What the exercise asks
Below are some entries. Repeat exactly the lines from the one with "The (1 0 0) surface of Ni6SiSe2" through the one with "The (10-10) surface of hexagonal", and only those.

___ Data supplied ___

Computed values

Formula  Symmetry  System  Theory  Result  experiment
MoTiS4  P-3m1, No. 164  (0001)-plane biaxial strain: -1.5%  PBE+D3(BJ)  strain energy 6.843 meV atom⁻¹; average in-plane stress (tensile positive) -3.852 GPa  -
CaCuOS  Pmmm, No. 47  at p = 15 GPa  MACE-MPA-0 (machine-learned potential)  volume per atom 14.2 Å³ per atom  -
CuPt-ordered Ga2AsSb  R3m  -1.5% uniaxial strain along [0001]  PBEsol+D3  mean density of states in a window of roughly ±0.2 eV centred on E_F 0.026 states/eV per atom  -
Fe2Bi2Pb4O13  Imm2, No. 44  -  r2SCAN  magnetic moment per atom 0.38 μ_B/atom  -
Sc2InN3  P-3m1, No. 164  -  PET-MAD-S 1.6 (machine-learned potential)  bulk elastic modulus 194 GPa  -
TiSiO4  C2, No. 5  (001)-plane biaxial strain: +1%  HSEsol  computed smallest valence-to-conduction band gap at the same k-point 5.413 eV  -
SrCaTi2O6  Cmcm, No. 63  -  HSEsol  computed smallest valence-to-conduction band gap at the same k-point 3.470 eV  -
ScAuGe  P63mc, No. 186  -  PBEsol  volume per atom 18.3 Å³ per atom  volume = 18.34 Å³/atom (diffraction)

Calculated properties

At the TPSS level, BaAl4 (I4/mmm) (remark: doubtful: it includes the strain energy of another functional's geometry) shows an E_form of -0.22 eV atom⁻¹. Experimentally, BaAl4 (I4/mmm) has a formation enthalpy of -28 kcal/mol (298 K).

At the DFT (LDA) level, ordered In0.25Al0.75P0.25Sb0.75 (R3m) shows an E_form of -0.22 eV atom⁻¹.

At the r2SCAN-L level, AlP (P42/mnm) shows an E_form of -0.67 eV atom⁻¹. When AlP (F-43m) is measured, the formation enthalpy is -166.5 kJ/mol (single crystal, 298 K).

At the OFR2 level, Ni3PtN (Pm-3m) shows an E_form of -0.08 eV atom⁻¹.

At the DFT (r2SCAN) level, LiGa3As2Te2 (P-4m2) shows an E_form of -0.57 eV atom⁻¹.

At the r2SCAN+rVV10 level, Cd6STe5 (C222) shows an E_form of -0.55 eV atom⁻¹.

According to hybrid DFT (HSE06), LiAsSe2 (R3m) has an E_form of -0.50 eV atom⁻¹.

At the DFT-PBEsol level, ordered In0.2Al0.8Sb0.6As0.4 (I-4m2) shows an E_form of -0.18 eV atom⁻¹.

The (1 0 0) surface of LiMnAs (P4/nmm, No. 129) (5.7 Å film) was studied in DFT-LDA (remark: not the ground state), where its work function equals 3.56 eV.
The (11-20) surface of MgCu3 (R-3m, No. 166) (4.1 Å film) was studied in GGA-PBEsol, where its work function equals 3.68 eV.
Experimentally, NiSi (Pnma) has a work function of 4.82 eV. The (0 0 1) surface of NiSi (Pmmn, No. 59) (4.7 Å film) was studied in r²SCAN, where its work function equals 4.59 eV.
The (1 0 0) surface of Ni6SiSe2 (I4mm, No. 107) (5.3 Å film) was studied in GGA-PBEsol, where its work function equals 4.78 eV.
The (10-10) surface of hexagonal Ta2N (P-31m, No. 162) (18.2 Å film) was studied in r²SCAN, where its work function equals 4.16 eV.
The (1 1 0) surface of YScN2 (P4/mmm, No. 123) (9.4 Å film) was studied in GGA-PBEsol, where its work function equals 3.18 eV.
The (1 0 0) surface of Ca4PSbO (I4mm, No. 107) (11.3 Å film) was studied in GGA-PBEsol, where its work function equals 3.06 eV.
The (0 1 0) surface of NbSb2 (C2/m, No. 12) (5.4 Å film) was studied in WC, where its work function equals 4.30 eV.
Within GGA-PBE, a (001) slab of CoSi (about 9 Å thick, with Ni for the outermost Co) is found to have a work function of 4.55 eV.
Within r²SCAN, the (1 0 1) surface of Cr2In (I4/mmm, No. 139) (8.6 Å film) is found to have a work function of 3.67 eV.
The (10-10) surface of RhB (P6_3/mmc, No. 194) (8.7 Å film) was studied in GGA-PBE, where its work function equals 4.35 eV.
The point defect Pb_In in a sheet of InGaSe2 (1 in 9) was studied in vdW-DF-C09 (remark: doubtful), where its work function equals 4.65 eV.
The (11-20) surface of TaNbC2 (P-6m2, No. 187) (7.4 Å film) was studied in BLYP, where its work function equals 3.58 eV.
Within optB86b-vdW, the (1 0 0) surface of VWSi4 (C2/m, No. 12) (15.7 Å film) is found to have a work function of 4.47 eV.
Within GGA-PBEsol, a two-dimensional crystal of Ta2NiSe5 is found to have a work function of 5.02 eV.
A sheet of Hf2P3I3 (Pm) (1 layer) was studied in GGA-PBE (remark: doubtful), where its work function equals 5.11 eV.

With r2SCAN+rVV10, we obtain for a gain peak (mostly the scissor of BH2 bonded to Ge and Si) in the infrared difference spectrum (after less before, reacting groups only, field normal to the surface, 20 cm-1 line width) of the step BH3(g) → BH2* + H* (at the two atoms of one dimer (bare Si and bare Ge)) on Si(001)-2×1 with adsorbed H on all spectator sites (in-plane cell area of 2.4 nm²) (remark: not checked against measurements; this method's intensities are noisy on Si and Ge, and weak ones by twofold or more; the product may have lower forms) a height-matched single-line IR intensity gained per simulation cell of 8.8 km/mol.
The (100) surface plane of intermetallic PtTl2 [I4/mcm, no. 140] was studied in DFT (r2SCAN), where its specific surface energy equals 0.35 J m⁻².
Within DFT (r2SCAN), the (010) surface plane of Co19Si8B4 [C2, no. 5] is found to have a specific surface energy of 2.55 J m⁻².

___

Reply
The (1 0 0) surface of Ni6SiSe2 (I4mm, No. 107) (5.3 Å film) was studied in GGA-PBEsol, where its work function equals 4.78 eV.
The (10-10) surface of hexagonal Ta2N (P-31m, No. 162) (18.2 Å film) was studied in r²SCAN, where its work function equals 4.16 eV.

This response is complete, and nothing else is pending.